Source document:
#####

By Pat Costello, Costello Insurance Assoc.

At one time or another, a fixed based operator (FBO) has rented his aircraft to non-employee flight instructors who used the aircraft to give instruction for their own hire or reward. This act can jeopardize the FBO's insurance protection.

FBO's purchase aircraft liability and physical damage insurance which allows that FBO to use their owned or leased aircraft for rental and instruction for hire. As the use is so broad, they sometimes forget the coverage has stipulations to it. One of which applies to the use of their aircraft by non-employees. An FBO can rent their planes to others who meet the pilot clause of their insurance contract and use the aircraft for their own pleasure and business. Business does not include utilizing the plane as a profit center as a free-lance flight instructor would. Business use would be synonymous with the use a businessman would have when he takes his private aircraft to visit a client. The plane must not be used as a profit center by renter pilots.

Most insurance contracts provide coverage for the FBO and their employees only. The FBO may pay an additional premium to extend some of their liability coverage to a renter pilot. If the FBO elects to protect himself alone, then the renter pilots fly at their own risk and should carry their own non-owned aircraft liability policy. The non-owned policy extends no coverage to the FBO. If the FBO is damaged by the renter and assumes the renter's policy will simply reimburse and/or protect him, the FBO is mistaken. The insurance company's duty is to defend and protect that renter pilot alone. The FBO may have to file suit and wait years to collect, if he can collect at all. Should the renter injure someone and the FBO is sued for negligent entrustment of the aircraft, the FBO cannot look to the renter's non-owned policy for help either.

A free-lance flight instructor using an FBO's aircraft as a profit center is often not aware of the insurance problems associated with this act. He assumes the FBO is protected because they buy insurance and often believes the insurance protects him too. In fact, he has voided the FBO's coverage altogether.

Insurance companies express their intent many different ways. One company says, "The aircraft may be used for the purpose of remuneration, student instruction or rental to others." And, "the policy does not apply to any person other than you while the aircraft is being used for remuneration, student instruction or rental to others." This company defines "you" as being the FBO, not the renter pilot or free-lance flight instructor. Another example is, "Commercial - means used principally in the business of the named insured for hire including student instruction and rental to others for the purpose of pleasure and business." The insured is the FBO and his employees only. A free-lance CFI renting a plane from an FBO and using it to give instruction for hire has no coverage of his own under the FBO's policy and could void coverage for the FBO as well.

Free-lance flight instructors can be a real asset to an FBO. They can generate many student and renter pilots. It would be a good idea to protect that asset and the FBO's own coverage by making him a full or part-t time employee. The flight instructor might have to settle for less pocket money as the FBO will have to take out for taxes, but should a liability loss occur where both are sued, they'll be happy they made the decision to join forces.

#####

Work order: From the text on FBO aircraft insurance, list every purpose for which the aircraft may be used according to the policy wording quoted right after "One company says".

#####

With GAM, we obtain for Ba2LaCoO6 in Fm-3m, No. 225 a V/N of 15.4 Å³/atom.
Calculations on Pd3Au2Al in Cmmm, No. 65 ((001) biaxial strain, ε = -3%) with DFT (PBEsol) yield a V/N of 15.0 Å³/atom.
With r2SCAN meta-GGA, we obtain for Pd4AuIn in C2/m, No. 12 a V/N of 16.1 Å³/atom.
Calculations on In4AlNSb4 in R3m, No. 160 with r2SCAN meta-GGA yield a V/N of 29.8 Å³/atom.
Calculations on ScPt6Ag in P4/mmm, No. 123 ((001) biaxial strain, ε = -0.8%) with HSE06 hybrid DFT yield a V/N of 15.5 Å³/atom.
Calculations on In4BN4Sb in R3m, No. 160 with r2SCAN+rVV10 yield a V/N of 16.4 Å³/atom.
With HSE06 hybrid DFT, we obtain for RbMgCuTe2 in I-4m2, No. 119 (under uniaxial strain of +1% in the [110] direction) a V/N of 30.6 Å³/atom.
Calculations on Ni2Cu4Al7Sn in Pm, No. 6 with DFT (PBEsol) yield a V/N of 14.2 Å³/atom.
Calculations on Ta3Ru in P4/mmm, No. 123 ((001) biaxial strain, ε = -0.75%) with MACE-MPA-0 (machine-learned potential) yield a V/N of 16.9 Å³/atom.
Calculations on anatase-type zirconia with PET-OMAD-S+D3(BJ) (machine-learned potential) yield a V/N of 14.0 Å³/atom. In experiments on ZrO2 (P21/c), the volume is 11.72 Å³/atom (diffraction).
Calculations on n = 2 Ruddlesden–Popper Sr3Ti2O7 ((100) biaxial strain, ε = +1.5%) with HSE06 hybrid DFT yield a V/N of 13.1 Å³/atom. In experiments on unstrained Sr3Ti2O7 (I4/mmm), the volume is 12.92 Å³/atom (diffraction).
Calculations on Y4LuSb5 in I4/m with MACE-MPA-0 (machine-learned potential) yield a V/N of 29.7 Å³/atom.
With CAM-B3LYP, we obtain for Cu2ZnTiS2Se2 in Fmm2, No. 42 a V/N of 21.0 Å³/atom.
With PET-OMat-S (machine-learned potential), we obtain for Hf3V5Zn2 in Amm2, No. 38 a V/N of 16.4 Å³/atom.
With HSE06 hybrid DFT, we obtain for SrMoO3 in Imma (-0.8% biaxial strain in the (001) plane) (remark: doubtful) a V/N of 12.2 Å³/atom.
Calculations on KH2OCl in Pmma, No. 51 with TM yield a V/N of 18.2 Å³/atom.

#####

Solution to this exercise:
- Remuneration
- Student instruction
- Rental to others